Yes, Yar’Adua was not dead at that time but he was sick, and very sick. It was a common knowledge in and around Katsina State where he was Governor for eight years that he could not have fully discharged his role as the Chief Executive due to his aliment. It was not about his age though certain ailments are triggered by old age. It’s a natural occurrence.
The unfortunate crisis created by President Obasanjo who many believe knew the state of Yar’Adua’s health vis-à-vis eventually altered the zoning pattern with the South-South replacing the North West for a period of six years. This new order paved the way for a South to hold sway for fourteen years. Obasanjo from the South West and Jonathan from the South-South spent eight and six years respectively while Late Yar’Adua spent two years and Buhari from the same North West will be spending eight years, totaling ten years for the North West.
There are different pressure groups that have cited different reasons why power should shift either to the South or be retained in the North. The arguments are right depending on the perspective it is viewed from and whose interest it aims at serving. For the Nigerian people, what matters is balance in structure, security and a stable economy. Beyond the clamour for power shift, there is an earnest camouflaged desire for a leadership shift in real terms and as exemplified by other nations who have conquered religion and ethnicity. An Obama wouldn’t have been if it were in Nigeria!
The reason why the agitation for a shift in where power resides is borne out of the precarious situation where appointments are lopsided in the Federal Civil Service as well as the deliberate marginalisation of a group of people. But then, should good leadership be sacrificed on the altar of zoning and rotation?

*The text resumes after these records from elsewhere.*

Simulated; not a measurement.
{"formula": "LiScVF6", "space_group": "P4_2nm", "property": "electric field gradients and quadrupole couplings", "method": {"name": "r²SCAN+U (U = 1 eV on V)", "program": "dft", "known_error": "In our tests on 74 crystals, none a known magnet or with a U, 83 quadrupole couplings lay typically 10% from the measured ones, but small ones can be far off, and in four salts with nearly degenerate d orbitals Fe's Mössbauer splittings were mostly 1.6 to 3 times too large."}, "notes": ["The gradients are for atoms at rest. Vzz is the tensor's principal value of largest size. A coupling is the size of eQVzz/h, for the isotope's tabulated quadrupole moment Q (Stone, IAEA, INDC(NDS)-0833, 2021). A site's number counts its element's sites in the structure's order.", "The gradients are those of the magnetic state, whose order, uneven filling of the orbitals or slight distortion can give a site a gradient or an asymmetry that the structure's symmetry forbids. Where it makes a site's atoms differ, the largest is given. An NQR line leaves out the hyperfine field of that order, which would split it.", "The remaining notes are on the crystal's structure and ground state.", "In our tests on five chlorides and bromides, the gap in r²SCAN with a U was up to 1.5 eV too narrow. We have tested no fluoride, whose gap may be several eV too narrow.", "r²SCAN+U can choose the wrong magnetic order, or give one to a crystal that really has none."], "caution": "Some of these results are doubtful; see the notes after them.", "values": {"sites": {"Li": {"Vzz_1e21_V_per_m2": -0.044, "asymmetry": 0.23, "isotope": "7Li", "quadrupole_coupling_size_MHz": 0.043, "highest_NQR_line_MHz": 0.022}, "Sc": {"Vzz_1e21_V_per_m2": 2.02, "asymmetry": 0.81, "isotope": "45Sc", "quadrupole_coupling_size_MHz": 10.8, "highest_NQR_line_MHz": 2.14}, "V": {"Vzz_1e21_V_per_m2": 1.14, "asymmetry": 0.79, "Vzz_axis": "at right angles to c", "isotope": "51V", "quadrupole_coupling_size_MHz": 1.44, "highest_NQR_line_MHz": 0.288}, "F1": {"Vzz_1e21_V_per_m2": 4.5, "asymmetry": 0.85}, "F2": {"Vzz_1e21_V_per_m2": -4.77, "asymmetry": 0.42}, "F3": {"Vzz_1e21_V_per_m2": 4.47, "asymmetry": 0.86}}}, "structure": {"cell": {"a": 4.771, "c": 9.406}, "sites": [["Li", "2a", 0, 0, 0], ["Sc", "2a", 0, 0, 0.3343], ["V", "2a", 0, 0, 0.6684], ["F", "4c", 0.1934, 0.1934, 0.1706], ["F", "4c", 0.1985, 0.1985, 0.4963], ["F", "4c", 0.2001, 0.2001, 0.8364]], "relaxed_in": "r²SCAN+U (U = 1 eV on V)", "starting_structure": "a calculated one from the Alexandria database"}, "ground_state": {"method": "r²SCAN+U", "program": "dft", "energy_above_hull_meV_per_atom": 10, "magnetic_order": "ferromagnetic", "kind_of_order_is_decided_in_this_method": false}, "notes_on_the_results": {"notes": ["By Löwdin's projections, V's d orbitals hold 3.47 electrons, and dxy + dx²−y² − (dxz + dyz)/2 − dz² is −0.05, with z along the axis of Vzz. These counts move charge from anions to cations, so they compare only between sites with like neighbours, and to about 0.03 electron. A positive imbalance makes Vzz more positive, but uneven p orbitals, which aren't counted, often outweigh it.", "Where the asymmetry is near 1, Vzz's sign and axis say little.", "The remaining notes are on the crystal's structure and ground state.", "The crystal lies 10 meV per atom above another structure of this formula, one built by analogy with a form of LiMnVF₆, in space group P321.", "The magnetic order is undecided, since the lowest states are too close to rank with confidence.", "The gap depends on the order: in r²SCAN+U and on the same k-points, another state, with opposed spins and no net moment, has a gap that is 0.06 eV wider."]}, "run_times": {"this_property": ["r²SCAN+U single point with electric field gradients (18 atoms, 192 k-points, spin-polarised): 1.8 min on 4 vCPUs (Intel Xeon).", "r²SCAN+U single point (18 atoms, 192 k-points, spin-polarised): 2.0 min on 4 vCPUs (Intel Xeon).", "Together these used 15 vCPU-minutes."]}}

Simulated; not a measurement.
{"formula": "W2(HPO4)3(PO4)", "space_group": "P1", "property": "magnetic ground state among collinear orders", "method": {"name": "r²SCAN+U (U = 3 eV on W)", "program": "dft", "known_error": "On oxides and halides with a U in our tests, it told rightly whether a magnet has a net moment or is an antiferromagnet in 158 of 184, missed measured ordered moments by 0.3 μB on average, and gave an order to 10 of 11 that really have none. Its competing phases and elements may have used any of our builds. Put on one zero, their energies agreed within 0.13 meV per atom in nine of ten, but about one magnetic run in fifty ended in another state."}, "notes": ["The moments are spins alone, and a site's is that within a sphere whose radius is about 0.4 of its atom's shortest bond. That holds only a third to three quarters of a 4d or 5d ion's spin.", "A label such as W1 counts that element's sites, in the structure's order.", "The values with spin–orbit coupling rest on a further run, with no atom moved and the spins started along c. All the others leave it out.", "The gap in r²SCAN+U may be too narrow, but a U on Mo or W can also open a gap in a crystal that is really a metal.", "The magnetic orders were compared without spin–orbit coupling, which is strong on W, and can change which is lowest."], "caution": "Some of these results are doubtful; see the notes after them.", "values": {"magnetic_order": "ferromagnetic", "kind_of_order_is_decided_in_this_method": true, "net_moment_μB_per_formula_unit": 3.0, "magnetisation_T": 0.12, "site_moments_μB": {"W1": 0.93, "W2": 0.44}, "with_spin_orbit": {"sizes_of_spin_moments_μB": {"W": {"from": 0.43, "to": 0.91}}, "net_spin_moment_μB_per_formula_unit": 2.92}, "without_it_on_the_same_k_points": {"sizes_of_spin_moments_μB": {"W": {"from": 0.44, "to": 0.93}}, "net_spin_moment_μB_per_formula_unit": 3.0}, "list_of_orders": [{"order": "parallel spins", "energy_meV_per_magnetic_atom": 0}, {"order": "spins opposed in none of the W1–W1 pairs at 4.98 Å, 2/3 of the W1–W2 pairs at 5.60 Å and all of the W1–W1 pairs at 7.28 Å", "energy_meV_per_magnetic_atom": 0.8}, {"order": "spins opposed in none of the W1–W1 pairs at 4.98 Å, 1/3 of the W1–W2 pairs at 5.60 Å and all of the W1–W1 pairs at 7.28 Å", "energy_meV_per_magnetic_atom": 0.9}, {"order": "spins opposed in all of the W1–W1 pairs at 4.98 Å, none of the W1–W2 pairs at 5.60 Å and all of the W1–W1 pairs at 7.28 Å", "energy_meV_per_magnetic_atom": 1.3}]}, "structure": {"cell": {"a": 4.977, "b": 7.279, "c": 8.178, "alpha": 90.31, "beta": 90.47, "gamma": 104.61}, "sites": [["W", "1a", 0, 0, 0], ["W", "1a", 0.4989, 0.4958, 0.5037], ["H", "1a", 0.1426, 0.4309, 0.8944], ["H", "1a", 0.4541, 0.9839, 0.4886], ["H", "1a", 0.855, 0.5678, 0.1059], ["P", "1a", 0.1122, 0.7663, 0.3516], ["P", "1a", 0.3759, 0.7292, 0.8466], ["P", "1a", 0.6242, 0.2698, 0.1555], ["P", "1a", 0.8811, 0.2244, 0.6497], ["O", "1a", 0.0203, 0.7944, 0.1774], ["O", "1a", 0.1602, 0.3238, 0.5555], ["O", "1a", 0.1785, 0.8598, 0.8386], ["O", "1a", 0.2539, 0.5485, 0.9465], ["O", "1a", 0.2607, 0.9541, 0.4316], ["O", "1a", 0.2914, 0.6225, 0.3462], ["O", "1a", 0.3624, 0.1674, 0.0653], ["O", "1a", 0.4303, 0.6748, 0.6715], ["O", "1a", 0.5714, 0.3234, 0.3309], ["O", "1a", 0.6376, 0.8304, 0.9378], ["O", "1a", 0.7281, 0.0461, 0.5688], ["O", "1a", 0.7177, 0.381, 0.6576], ["O", "1a", 0.7417, 0.4508, 0.0549], ["O", "1a", 0.8234, 0.1405, 0.1622], ["O", "1a", 0.8423, 0.6745, 0.4478], ["O", "1a", 0.9816, 0.2063, 0.8256]], "relaxed_in": "r²SCAN+U (U = 3 eV on W)", "starting_structure": "a calculated one from the Alexandria database"}, "ground_state": {"method": "r²SCAN+U", "program": "dft", "energy_above_hull_meV_per_atom": 23}, "notes_on_the_results": {"notes": ["By their coarse meshes of k-points, the list's energies can be several meV off.", "This is the lowest state found from 17 collinear starts. The list's distances and energies, per W, are from rougher runs with fewer k-points, on the structure relaxed from parallel spins. With the full k-points, and relaxed only where that promised a gain, the best other state lies 0.8 meV per W higher. The list leaves out further states, from +1.1 up.", "The electrons with a U may settle in several states, and this is the lowest that a search found in this cell."]}}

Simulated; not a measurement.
{"formula": "Mg2SiO4", "space_group": "Pnma", "property": "barrier to an ion's migration", "of": {"ion": "Mg", "charge": 2, "mechanism": "vacancy", "path": "the easiest that leads in all three directions"}, "method": {"name": "r²SCAN in a supercell, on paths from nudged elastic bands in the learned potential PET-MAD", "program": "Our DFT code, with UPET 0.3.1 and ASE 3.30 for the paths", "known_error": "For doubly charged ions in crystals without moments we have compared only four barriers with measurements, which plain r²SCAN missed by 0.1 to 0.3 eV, three of them too low."}, "notes": ["The barrier is the least energy, above the lowest form of one isolated vacancy, at which the hops that were found join into one network in three directions. The energy to make the vacancy, its binding to other defects, and zero-point motion are left out.", "The supercell has 56 atoms and repeats every 7.6 Å, with the crystal's lattice held. The vacancy is made by removing Mg²⁺, against a uniform background charge, so no polaron goes with it.", "The potential's own values and the size corrections come from structures that the learned potential PET-MAD relaxed and DFT didn't. The potential was trained on r²SCAN, and has no notion of charge.", "Each energy has its own size correction, for the strain between the defect and its periodic copies, which the potential finds in a cell of 224 atoms. By a sum over point charges, the charge's interaction with its copies makes the barrier too high by about 0.4 eV divided by the static permittivity, which wasn't calculated.", "An element's sites are numbered in the order in which the structure lists them.", "Fixed settings of the search for hops, unless a run says otherwise: BFGS relaxes the defect's forms to 0.015 eV/Å or for 150 steps, whichever comes first. A band starts with 5 to 9 images between its ends, and has springs of 1 eV/Å² and the improved tangent. FIRE moves it to 0.3 eV/Å or for 25 steps, and then, with its top image climbing and looser limits for the others, to 0.04 eV/Å or for 80 steps. A band that passes a resting place is split there. A top image that hasn't settled is then moved on its own, by BFGS. A hop is given up if its ends relax to other places, if over 0.12 eV/Å is left on its top image, or if an atom jumps over 2.2 Å between images. In a larger cell BFGS relaxes each form and saddle to 0.01 eV/Å or for 110 steps, with a saddle kept from moving along its band. Any band still running 120 minutes into the search is stopped, and so is any relaxation at 180 minutes.", "Fixed settings of DFT's correction of a hop: it takes up to 10 quasi-Newton steps, which start from the potential's force constants and move no atom over 0.2 Å. They end once the next is predicted to change the energy by under 0.02 eV, or 0.06 after the last that is allowed, and that change is added. A saddle whose first forces reach 0.15 eV/Å (rms) is also tested by a step off it, if any step is left.", "The remaining notes are on the crystal's structure and ground state.", "The gap in r²SCAN is typically 20 to 30% too narrow, by our tests."], "caution": "Some of these results are doubtful; see the notes after them.", "structure": {"cell": {"a": 10.184, "b": 5.974, "c": 4.752}, "sites": [["Mg", "4a", 0, 0, 0], ["Mg", "4c", 0.2232, 0.25, 0.4913], ["Si", "4c", 0.4062, 0.25, 0.9259], ["O", "4c", 0.0535, 0.25, 0.7221], ["O", "4c", 0.4085, 0.25, 0.2659], ["O", "8d", 0.163, 0.5326, 0.2764]], "relaxed_in": "r²SCAN", "starting_structure": "a measured one from the Crystallography Open Database"}, "values": {"barrier_in_all_three_directions_eV": 1.67, "hops_calculated_in_DFT": [{"between": "Mg1 and Mg2", "length_Å": 3.19, "direction": "along ⟨110⟩", "saddle_above_the_lowest_form_eV": 1.34}, {"between": "Mg1 and Mg2", "length_Å": 3.64, "saddle_above_the_lowest_form_eV": 1.67}, {"between": "Mg1 and Mg2", "length_Å": 3.58, "direction": "along ⟨112⟩", "saddle_above_the_lowest_form_eV": 1.89}], "neighbours_of_the_moving_ion": {"at_the_limiting_saddle": "3 O at 1.85 to 1.95 Å, 2 more O at 2.44 to 2.74 Å and 2 Mg at 2.76 to 2.99 Å", "nearest_other_atom_there": "O at 2.85 Å", "nearest_O_there_had_they_not_moved": "1.64 to 1.90 Å", "nearest_O_when_it_is_on_its_lattice_site": "6 at 2.05 to 2.21 Å"}, "size_correction_in_the_barrier_eV": -0.14, "by_the_learned_potential_alone": {"barrier_in_all_three_directions_eV": 1.83, "energies_along_the_limiting_hop_without_size_correction_eV": [0.0, 0.52, 1.3, 1.66, 1.87, 1.8, 1.87, 1.98, 1.52, 1.14], "limiting_hop_bows_by_Å": 0.7}}, "ground_state": {"method": "r²SCAN", "program": "our DFT code", "energy_above_hull_meV_per_atom": 0, "magnetic_order": "none"}, "notes_on_the_results": {"notes": ["As the potential relaxes it, without DFT, the vacancy is lowest at Mg1. It is 1.11 eV higher at Mg2.", "In the potential, and before any correction for the cell's size, the limiting hop has a resting place on the way, 0.18 eV below the saddle.", "On the potential's vacancy and saddle, r²SCAN found forces of 0.40 eV/Å (rms). Relaxing them in r²SCAN moved atoms by up to 0.06 Å. That took 2 steps for the vacancy and 2 steps for the saddle.", "The limiting hop has another hump, at 1.87 eV in the potential, which DFT didn't calculate, so the barrier may be higher.", "The easiest path, which crosses the crystal along b, takes 0.81 eV, by a calculation that rests partly on structures which only the potential relaxed.", "In the supercell the potential has 0.86 eV for the saddle that limits its own easiest path, and on the same structures, with no atom moved, a second potential, PET-OMat, has 0.80 eV.", "The search follows a limited number of forms and hops, and can miss a lower path. Of 7 candidate hops, 4 were followed to a saddle.", "The remaining notes are on the crystal's structure and ground state.", "Only estimates put some other structures of this formula higher, so one may still be lower. They rest partly on a stored DFT result in ABINIT's r²SCAN, shifted by a fit to the scale of our DFT code's r²SCAN, and partly on structures that a learned potential relaxed, and DFT didn't."]}, "run_times": {"this_property": ["The learned potential PET-MAD, relaxations and nudged elastic bands for a vacancy's hops (55 atoms, at least 4 paths, minima and saddles relaxed again with 223 atoms): 4.3 min on 16 vCPUs (Intel Xeon).", "The learned potential PET-MAD, finite-difference Hessian to precondition DFT's steps, 4 runs (55 atoms): 28 to 52 s each on 4 vCPUs, summing to 2.7 min.", "Our DFT code, r²SCAN single point, 13 runs (55 atoms, 1 k-point, charged cell): 6 to 12 s each on 4 vCPUs (AMD EPYC), summing to 2.0 min.", "Together these used 88 vCPU-minutes."]}}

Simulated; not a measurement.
{"formula": "CaO", "space_group": "Fm-3m", "property": "heat capacity and entropy", "units": {"heat capacity": "J/(K·mol of atoms)", "standard entropy": "J/(K·mol of atoms)"}, "notes": ["A measured heat capacity is at constant pressure, and so tends to lie above one at constant volume. It also includes any share of the spins and of the conduction electrons.", "A measured entropy includes any share of the spins and of the conduction electrons, and what expansion adds, which a value at a fixed volume leaves out.", "The starting structure is a measured one from the Crystallography Open Database, with 2 atoms in the primitive cell.", "A method without structure_from relaxed the crystal itself. Its time sums all of its runs on this crystal, with any search of magnetic orders. A method with structure_from starts from that ground state, whose runs its time leaves out, and so does one with relaxed_again_from, which then relaxes the crystal by its own method. Runs on elements and free atoms, which many crystals share, are mostly left out too. Machines differ, so like runs' times can differ severalfold. K-points are counted before symmetry."], "measured": [{"quantity": "heat capacity", "value": 21.1, "conditions": "at 300 K", "source": "quoted by Nath et al., arXiv:1603.06924, 2016"}, {"quantity": "standard entropy", "value": 19.05, "conditions": "at 298 K, from a thermochemical table", "source": "quoted by the CRC Handbook of Chemistry and Physics, 2000"}], "calculated": {"learned potentials": [{"method": "PET-MAD", "program": "the learned potential PET-MAD", "relaxed_again_from": "r²SCAN", "calculation": "harmonic phonons in a learned potential", "qualified_as": {"heat capacity": "harmonic, at constant volume, on a structure that the potential relaxed and DFT didn't, at 298 K", "standard entropy": "harmonic, on a structure that the potential relaxed and DFT didn't, at 298 K"}, "values": {"heat capacity": 21.0, "standard entropy": 20.3}, "minus_measured": {"heat capacity": -0.1, "standard entropy": 1.2}, "vCPU_hours": 0.029, "longest_run": "phonopy, phonon spectrum and thermal properties from given force constants (2 atoms): 1 s on 4 vCPUs (Intel Xeon)"}, {"method": "PET-MAD, quasi-harmonic to first order, at constant pressure, on a structure that the potential relaxed and DFT didn't, at 300 K", "program": "the learned potential PET-MAD", "relaxed_again_from": "r²SCAN", "calculation": "quasi-harmonic phonons in a learned potential", "values": {"heat capacity": 21.5}, "minus_measured": {"heat capacity": 0.4}, "vCPU_hours": 0.057, "longest_run": "The learned potential PET-MAD, relaxation, and quasi-harmonic phonons in supercells (2-atom unit cell): 39 s on 4 vCPUs (AMD EPYC)"}, {"method": "PET-OMAD", "program": "the learned potential PET-OMAD", "relaxed_again_from": "r²SCAN", "calculation": "harmonic phonons in a learned potential", "qualified_as": {"heat capacity": "harmonic, at constant volume, on a structure that the potential relaxed and DFT didn't, at 298 K", "standard entropy": "harmonic, on a structure that the potential relaxed and DFT didn't, at 298 K"}, "values": {"heat capacity": 21.2, "standard entropy": 20.8}, "minus_measured": {"heat capacity": 0.1, "standard entropy": 1.8}, "vCPU_hours": 0.021, "longest_run": "phonopy, phonon spectrum and thermal properties from given force constants (2 atoms): 1 s on 4 vCPUs (Intel Xeon)"}, {"method": "PET-OMAD, quasi-harmonic to first order, at constant pressure, on a structure that the potential relaxed and DFT didn't, at 300 K", "program": "the learned potential PET-OMAD", "relaxed_again_from": "r²SCAN", "calculation": "quasi-harmonic phonons in a learned potential", "values": {"heat capacity": 21.6}, "minus_measured": {"heat capacity": 0.5}, "vCPU_hours": 0.043, "longest_run": "The learned potential PET-OMAD, relaxation, and quasi-harmonic phonons in supercells (2-atom unit cell): 31 s on 4 vCPUs (AMD EPYC)"}, {"method": "PET-OMat", "program": "the learned potential PET-OMat", "relaxed_again_from": "r²SCAN", "calculation": "harmonic phonons in a learned potential", "qualified_as": {"heat capacity": "harmonic, at constant volume, on a structure that the potential relaxed and DFT didn't, at 298 K", "standard entropy": "harmonic, on a structure that the potential relaxed and DFT didn't, at 298 K"}, "values": {"heat capacity": 21.3, "standard entropy": 21.1}, "minus_measured": {"heat capacity": 0.2, "standard entropy": 2.1}, "vCPU_hours": 0.027, "longest_run": "phonopy, phonon spectrum and thermal properties from given force constants (2 atoms): 1 s on 4 vCPUs (Intel Xeon)"}, {"method": "PET-OMat, quasi-harmonic to first order, at constant pressure, on a structure that the potential relaxed and DFT didn't, at 300 K", "program": "the learned potential PET-OMat", "relaxed_again_from": "r²SCAN", "calculation": "quasi-harmonic phonons in a learned potential", "values": {"heat capacity": 21.8}, "minus_measured": {"heat capacity": 0.7}, "vCPU_hours": 0.047, "longest_run": "The learned potential PET-OMat, relaxation, and quasi-harmonic phonons in supercells (2-atom unit cell): 34 s on 4 vCPUs (AMD EPYC)"}], "GGAs": [{"method": "PBEsol, quasi-harmonic to first order, at constant pressure, with the electrons' part, if any, at 300 K, on the crystal relaxed again in that", "program": "The DFT code; the learned potential PET-OMAD; the learned potential PET-MAD; the learned potential PET-OMat", "relaxed_again_from": "r²SCAN", "calculation": "quasi-harmonic phonons", "notes": ["Learned potentials only chose its wavevectors and screened its stability."], "values": {"heat capacity": 21.6}, "minus_measured": {"heat capacity": 0.5}, "vCPU_hours": 0.22, "longest_run": "PBEsol single point (8 atoms, 100 k-points): 13 s on 4 vCPUs (Intel Xeon)"}], "meta-GGAs": [{"method": "r²SCAN, quasi-harmonic to first order, at constant pressure, with the electrons' part, if any, at 300 K", "program": "The DFT code; the learned potential PET-OMAD; the learned potential PET-MAD; the learned potential PET-OMat", "structure_from": "r²SCAN", "calculation": "quasi-harmonic phonons", "notes": ["Learned potentials only chose its wavevectors and screened its stability."], "values": {"heat capacity": 21.4}, "minus_measured": {"heat capacity": 0.3}, "vCPU_hours": 0.27, "longest_run": "r²SCAN single point (8 atoms, 84 k-points): 29 s on 4 vCPUs (Intel Xeon)"}]}}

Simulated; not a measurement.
{"formula": "YbLuRh4", "space_group": "F-43m", "property": "orbital make-up of the electronic states", "method": {"name": "r²SCAN, with Löwdin's projections of the states", "program": "our DFT code", "known_error": "In our tests on 61 crystals, our DFT code and VASP agreed within 0.05 eV on a centre and 1 point on a share nine times in ten, but another choice of orbitals often changes a share by 10 to 60% of itself, and typically moves a centre by 0.1 eV, or by 0.3 for an early metal's d and 0.7 for a metal's p."}, "notes": ["Our DFT code projects the states on free atoms' orbitals, made orthogonal by Löwdin's method, and our own script averages over energy, so counts and shares are approximate.", "A shell's centre is the mean energy of the middle 80% of its filled states, over all its element's atoms, and its marks are the means around their 10% and 90% points. Its count includes its share of the bonds, so a formally empty shell has one too.", "Energies are from the Fermi level, and states are counted down to −12 eV, or −17 for Yb 5d and Lu 5d. A shell may have gaps between its marks, so its centre is a mean and needn't be a level. Weight in a distant band can pull a mark far out, and the centre too.", "Densities of states are of both spins, and are converged to about 5%, except beside narrow peaks and in dips. Those at the Fermi level are averaged over about 0.1 eV, so beside a steep edge they take in its tail.", "The rest of the states lies in shells that aren't named, such as most elements' outer s, or in no orbital, as between the atoms. Most metals' empty p shells aren't projected on, so their neighbours' counts and shares take in part of that weight.", "The d shells of Yb and Lu are wide enough to take in part of the neighbours' states, so their weight in the filled states and at the Fermi level can be too high.", "r²SCAN puts Lu's filled 4f levels too high, so their centre is too shallow.", "These states are calculated without spin–orbit coupling, which would split Lu 4f and Yb 4f.", "The remaining notes are on the crystal's structure and ground state.", "r²SCAN binds trivalent Yb too weakly, by about 0.6 eV for each Yb atom beyond its usual error, and divalent YbCl₂ by 0.4, in our tests against measurement. It also puts Yb's filled 4f levels too high, which narrows the gap of a compound of divalent Yb or closes it.", "r²SCAN can give a metal moments that are too large, or that the real one lacks, and can choose the wrong order."], "caution": "The crystal's structure or ground state is in some doubt; see the notes after the results.", "values": {"filled_shells": {"Yb 5d": {"electrons_per_atom": 2.0, "centre_eV": -2.74, "lower_mark_eV": -4.7, "upper_mark_eV": -0.8}, "Yb 4f": {"electrons_per_atom": 13.7, "centre_eV": -0.55, "lower_mark_eV": -0.9, "upper_mark_eV": -0.2}, "Lu 5d": {"electrons_per_atom": 1.9, "centre_eV": -2.54, "lower_mark_eV": -4.4, "upper_mark_eV": -0.8}, "Lu 4f": {"electrons_per_atom": 14.0, "centre_eV": -4.78, "lower_mark_eV": -4.8, "upper_mark_eV": -4.7}, "Rh 4d": {"electrons_per_atom": 8.2, "centre_eV": -2.53, "lower_mark_eV": -4.5, "upper_mark_eV": -0.6}}, "states_at_the_fermi_level_per_eV_per_atom": 1.4, "mean_states_per_eV_per_atom_in_ranges_from_the_fermi_level": {"−1.5 to 0 eV": 2.73, "−0.3 to 0 eV": 2.12, "0 to 0.3 eV": 0.62, "0 to 1.5 eV": 0.65}, "shares_at_the_fermi_level_percent": {"Yb 4f": 60, "Rh 4d": 32, "Lu 5d": 2, "Yb 5d": 2, "the rest": 3}, "states_at_the_fermi_level_per_eV_per_atom_of_its_element": {"Yb 5d": 0.17, "Yb 4f": 5.1, "Lu 5d": 0.2, "Lu 4f": 0.002, "Rh 4d": 0.68}}, "structure": {"cell": {"a": 7.435}, "sites": [["Yb", "4a", 0, 0, 0], ["Lu", "4c", 0.25, 0.25, 0.25], ["Rh", "16e", 0.6249, 0.6249, 0.6249]], "relaxed_in": "r²SCAN", "starting_structure": "a guess, made by putting other elements into another crystal's structure, and relaxing or resizing it with learned potentials"}, "ground_state": {"method": "r²SCAN", "program": "our DFT code", "energy_above_hull_meV_per_atom": 2, "magnetic_order": "antiferromagnetic", "kind_of_order_is_decided_in_this_method": false}, "notes_on_the_results": {"notes": ["Within 1.5 eV of the Fermi level the density of states, per eV and atom and averaged over about 0.1 eV, is highest (4.92) at −0.65 eV. It stays above half of that from −1.03 to −0.23 eV. Within 1.5 eV of the Fermi level it is lowest (0.49) at +0.35 eV.", "The remaining notes are on the crystal's structure and ground state.", "The magnetic order is undecided, since the lowest states are too close to rank with confidence.", "Spin–orbit coupling takes the ground state's density of states at the Fermi level from 1.40 to 2.02 per eV per atom. So large a change may come from a sharp peak, and is then unreliable.", "Spin–orbit coupling takes the ground state's largest spin moment from 0.36 to 0.24 μB."]}, "run_times": {"this_property": ["Our DFT code, r²SCAN single point with density of states (12 atoms, 245 k-points, 1,521-point k-mesh for the density of states, spin-polarised): 2.5 min on 16 vCPUs (Intel Xeon)."]}}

The nature of the Nigerian political system where the winner takes all creates an even more difficult situation as only those who seem to have been very much around the corridors of power are opportune to vie for these positions albeit tested and not trusted.
The present state of the nation calls for a true National Conference to chart the way forward. But the noise coming from different political camps has consumed any reasonable voice of truth.
The Banditry, Boko Haram, Kidnapping and ritual murders amongst others are issues that must be addressed or else, these monsters will consume the nation in less than no time.
When a similar scenario played out in the Niger Delta region, it was President Umaru Yar’Adua who instituted the Amnesty Program which brought lasting peace in the region. Unfortunately, his good intentions were cut short by death, barely two years after he was elected into office.
It is rather worrying that as the nation grapples with a similar challenge though heightened, the temptation to hand over a sick nation to the South by the North is not being resisted.
The major issues facing Northern Nigeria are unfortunately the creation of the North- Banditry, Boko Haram and kidnapping. If the tide is not stemmed under a President from the North, with most Service Chiefs and heads of security from the same region, is it likely that a Southerner, especially a Christian would be empowered to clean up the augean stable?
Can the nation survive another four or eight years of a relatively old President with rumours of manageable health?
Without being pretentious, I make bold to say that the secret plot to field those above the age of sixty years to succeed Buhari could be a reenactment of the challenges we have faced under a Buhari Presidency. To be categorical, Bola Ahmed Tinubu has no moral grounds to seek to succeed Buhari considering his age, mental and physical status.
I smell a rat. The Northerners who have joined the campaign are doing so out of a selfish purpose. They want power retained in the North just the way Jonathan continued after Yar’Adua, giving the South an edge over the North.
Also, the joker in the political game is the call for President Jonathan to seek reelection for a period of just four years. That will guarantee the North another eight straight years from 2027!
Either way, it is opportunistic.
The South must reject whatever Greek Gift being offered by the North.